Season of the Resurrection


It is not easy to celebrate the season of the Resurrection. The actual event on Easter Sunday has a certain excitement but the interaction of the risen Jesus with the disciples during this time is nowhere near as vivid as, say, his dealings with Peter, or with the Sons of Zebedee, or having a meal in the house of Martha and Mary. It is easy to tune into those situations, because they reflect our experience of misunderstanding, of ambition and of a meal with friends.


None of us have had the experience of rising from the dead, which means that the resurrection stories all happen at a certain remove. There is, however, one moment in those narratives which does relate to our experience but which also enables us to set that experience in a strange and beautiful light. The gospel of Luke  tells us what happened when he first appeared to ‘the Eleven assembled with their companions.’ They were terrified because they thought they were seeing a ghost. He showed them the wounds in his hands and feet  to reassure them and they were delighted but still could not believe it. Finally, he asked for something to eat. 

And they offered him a piece of grilled fish which he took and ate before their eyes.

This piece of fish has a story. Not too long before it was offered to Jesus it had been alive swimming through the water of some lake or river and that lake or river had a name. It would have had to feed itself perhaps on other fish but ultimately, as with all our food, would have depended on the way in which plants, even under water, draw energy from the sun and minerals from the earth to bring forth life. Water is also part of the story. Life cannot exist without it.

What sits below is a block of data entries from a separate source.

Calculated properties

BaGaMg2Pt [P4/mmm, No. 123] was studied in r²SCAN, where its imaginary part of the interband dielectric function at 3 eV equals 16 and its imaginary part of the interband dielectric function at 5 eV equals 4.0.
Within r²SCAN, YbPdZn [Pnma] is found to have an imaginary part of the interband dielectric function at 0.5 eV of 100, an imaginary part of the interband dielectric function at 0.75 eV of 69, an imaginary part of the interband dielectric function at 1 eV of 42, an imaginary part of the interband dielectric function at 1.25 eV of 28, an imaginary part of the interband dielectric function at 1.5 eV of 22 and an imaginary part of the interband dielectric function at 2 eV of 17.
NbSTa [P4/nmm, No. 129] was studied in r²SCAN, where its imaginary part of the interband dielectric function at 3 eV equals 13 and its imaginary part of the interband dielectric function at 5 eV equals 10.
Ag2Al3Zn [P63/mmc, No. 194] was studied in r²SCAN, where its imaginary part of the interband dielectric function at 3 eV equals 12 and its imaginary part of the interband dielectric function at 5 eV equals 3.0.
Within r²SCAN, Al8La3Pt3 [C2/m, No. 12] is found to have an imaginary part of the interband dielectric function at 0.5 eV of 67, an imaginary part of the interband dielectric function at 0.75 eV of 43, an imaginary part of the interband dielectric function at 1 eV of 38, an imaginary part of the interband dielectric function at 1.25 eV of 33, an imaginary part of the interband dielectric function at 1.5 eV of 29 and an imaginary part of the interband dielectric function at 2 eV of 22.
AlMo14W [P4/mmm, No. 123] was studied in r²SCAN, where its imaginary part of the interband dielectric function at 0.5 eV equals 90, its imaginary part of the interband dielectric function at 0.75 eV equals 59, its imaginary part of the interband dielectric function at 1 eV equals 86, its imaginary part of the interband dielectric function at 1.25 eV equals 46, its imaginary part of the interband dielectric function at 1.5 eV equals 33 and its imaginary part of the interband dielectric function at 2 eV equals 30.
Within r²SCAN, CaNi5Sb3 [Cmcm] is found to have an imaginary part of the interband dielectric function at 3 eV of 7.5 and an imaginary part of the interband dielectric function at 5 eV of 6.8.
AuGeN2V4 [P-6m2, No. 187] was studied in r²SCAN, where its imaginary part of the interband dielectric function at 3 eV equals 13 and its imaginary part of the interband dielectric function at 5 eV equals 9.2.
CaPt3B [P-6m2] was studied in r²SCAN, where its imaginary part of the interband dielectric function at 0.5 eV equals 18, its imaginary part of the interband dielectric function at 0.75 eV equals 15, its imaginary part of the interband dielectric function at 1 eV equals 61, its imaginary part of the interband dielectric function at 1.25 eV equals 38, its imaginary part of the interband dielectric function at 1.5 eV equals 32 and its imaginary part of the interband dielectric function at 2 eV equals 30.
Within r²SCAN, In4LaPd [Cmcm, No. 63] is found to have an imaginary part of the interband dielectric function at 3 eV of 13 and an imaginary part of the interband dielectric function at 5 eV of 6.3.
Within r²SCAN, GaMoTi2 [P4/mmm, No. 123] is found to have an imaginary part of the interband dielectric function at 3 eV of 22 and an imaginary part of the interband dielectric function at 5 eV of 11.
Ga7La3Ni2 [R-3m, No. 166] was studied in r²SCAN, where its imaginary part of the interband dielectric function at 0.5 eV equals 60, its imaginary part of the interband dielectric function at 0.75 eV equals 37, its imaginary part of the interband dielectric function at 1 eV equals 31, its imaginary part of the interband dielectric function at 1.25 eV equals 31, its imaginary part of the interband dielectric function at 1.5 eV equals 31 and its imaginary part of the interband dielectric function at 2 eV equals 27.
TiMo15 [Cmmm] was studied in r²SCAN, where its imaginary part of the interband dielectric function at 3 eV equals 24 and its imaginary part of the interband dielectric function at 5 eV equals 19.
Mg2Sr [Fd-3m, No. 227] was studied in r²SCAN, where its imaginary part of the interband dielectric function at 0.5 eV equals 54, its imaginary part of the interband dielectric function at 0.75 eV equals 57, its imaginary part of the interband dielectric function at 1 eV equals 38, its imaginary part of the interband dielectric function at 1.25 eV equals 21, its imaginary part of the interband dielectric function at 1.5 eV equals 13 and its imaginary part of the interband dielectric function at 2 eV equals 5.4.
CaNi6Sn6 [Immm, No. 71] was studied in r²SCAN, where its imaginary part of the interband dielectric function at 0.5 eV equals 66, its imaginary part of the interband dielectric function at 0.75 eV equals 35, its imaginary part of the interband dielectric function at 1 eV equals 30, its imaginary part of the interband dielectric function at 1.25 eV equals 29, its imaginary part of the interband dielectric function at 1.5 eV equals 19 and its imaginary part of the interband dielectric function at 2 eV equals 17.
Within r2SCAN+rVV10, In3Te [I4/mmm] is found to have an imaginary part of the interband dielectric function at 3 eV of 16 and an imaginary part of the interband dielectric function at 5 eV of 3.8.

The varied atomic particles which made up that piece of fish have been floating and flowing on this earth both before that fish lived and in the centuries since. Each one has a history stretching back to before the earth came into existence and each moment it has been changing in a tiny way its environment as well as being changed by it. Life on earth is linked into the cosmos and, in like manner, the risen Jesus eating that fish is connected to everything and everybody.